**About this task:** For each statement, say whether it agrees with the definitions that start with "Closing Date Balance Sheet", answering yes or no and quoting the deciding words exactly. 1. The Closing Date Balance Sheet is an audited balance sheet. 2. The definition of Computer Hardware includes laptop personal computers. 3. The meaning of Closing Deadline is set forth in Section 2.3(a).

**Text provided:**
+ + + + +
Closing Date Balance Sheet
means the combined unaudited balance sheet of the
Railroads as of the Closing Date.
"
Closing Deadline
has the meaning set forth in Section 7.1(a)(ii).
"
Closing Working Capital
has the meaning set forth in Section 2.3(a).
"
Closing Working Capital Statement
has the meaning set forth in Section 2.3(a).
"
Code
means the Internal Revenue Code of 1986, as amended.
"
Collective Bargaining Agreement
means any collective bargaining agreement listed on
Schedule 5.22(b)
, together with any side agreements or established past practice with
respect to such agreement.
"
Commitments
has the meaning set forth in Section 3.8(a).
"
Computer Hardware
means any computer hardware, equipment and peripherals of any kind
and of any platform, including desktop and laptop personal computers, handheld computerized
devices, mid-range and mainframe computers, process control and distributed control systems, and
network telecommunications equipment that is owned by any Railroad, as specifically listed on
Schedule 10.1(e)
. Computer Hardware solely used to receive a service from a third party by
the Business is excluded from this definition.
"
+ + + + +
**Data excerpts:**
Simulation summary

- AlGa₂BSb₄ (P3m1): DFT (r2SCAN) DOS near EF (about ±0.2 eV) 0.032 states/eV per atom
- MgYIr2Ga2 (P-3m1), +1% biaxial strain in the (0001) plane: LDA+SOC DOS near EF (about ±0.2 eV) 0.309 states/eV per atom
- ZnAgAuPt (P4mm): DFT (PBEsol) DOS near EF (about ±0.2 eV) 0.265 states/eV per atom, average vF 10.33 10⁵ m/s, isotropic shear modulus μ (Hill approximation) 46.28 GPa, aggregate Young's modulus Y (VRH) 127.0 GPa, C11 247.3 GPa, C12 107.7 GPa
- Ir2Si (P-62m): SG4 DOS near EF (about ±0.2 eV) 0.873 states/eV per atom
- V₃B₄ (Immm), lattice fixed to that of Mo₃B₄: DFT (PBEsol) DOS near EF (about ±0.2 eV) 0.488 states/eV per atom
- Pt₃La (Pm3̄m), lattice fixed to that of LaSn₃: HISS DOS near EF (about ±0.2 eV) 0.309 states/eV per atom
- Co₄AgNb (F4̄3m): optPBE-vdW DOS near EF (about ±0.2 eV) 1.456 states/eV per atom, degree of spin polarisation around EF -59.54 %, isotropic shear modulus μ (Hill approximation) 77.91 GPa, aggregate Young's modulus Y (VRH) 204.1 GPa, C11 269.1 GPa, C12 134.0 GPa
- CaCu2InS4 (I-42m): vdW-DF-cx DOS near EF (about ±0.2 eV) 0.249 states/eV per atom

DFT results

Within DFT (LDA), Ni substituting for Pt (13-fold site) in Mg5Pt6Al in Immm (1 in 12) (remark: doubtful: it includes the strain energy of another functional's geometry) is found to have a ΔE_sub of 1.3 eV.
Experimentally, undoped In2Ge2O7 (C2/m) has a band gap of 4.43 eV. Within r²SCAN+D3(BJ)-ATM, the Na_Ge defect in pyrochlore indium digermanate (1 out of 8) is found to have a calculated max. energy gap near EF of 1.709 eV and a calculated energy gap between occupied and unoccupied states of 0.000 eV.
Within rVV10, MoVPt2Se8 in P2 is found to have an atomic volume of 22 A^3/atom.
Within DFT (PBEsol), the N_i× defect in rock-salt scandium(III) nitride in Fm-3m (Sc-rich case, periodic cell with 32 atoms) is found to have an E_f of 8.0 eV.
The Re_Si defect in chalcopyrite magnesium silicon diphosphide (1 out of 8) was studied in PBEsol+SOC (remark: doubtful: the moment doesn't fit the electron count, so bands are partly filled on this k-mesh), where its net spin magnetization integrated over the cell equals 0.874 μB, its maximum site-projected spin moment equals 0.436 μB and its maximum absolute m_orb over all atomic sites equals 0.006 μB.
Ti3Pd5 in Ibam was studied in hybrid DFT (HSE06), where its DOS near EF (about ±0.4 eV) equals 0.469 states/eV per atom.
Sc3CoGa3Sn2 in P-62m was studied in MACE-MPA-0 (machine-learned potential), where its formation energy from the elements equals -0.5 eV/atom.
Within r²SCAN+D3(BJ), ZrNbSn2Te4Se4 in Pm is found to have a formation energy from the elements of -0.6 eV/atom.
+ + + + +
**Output of the task:**
1. No: "combined unaudited balance sheet"
2. Yes: "including desktop and laptop personal computers"
3. No: "has the meaning set forth in Section 7.1(a)(ii)"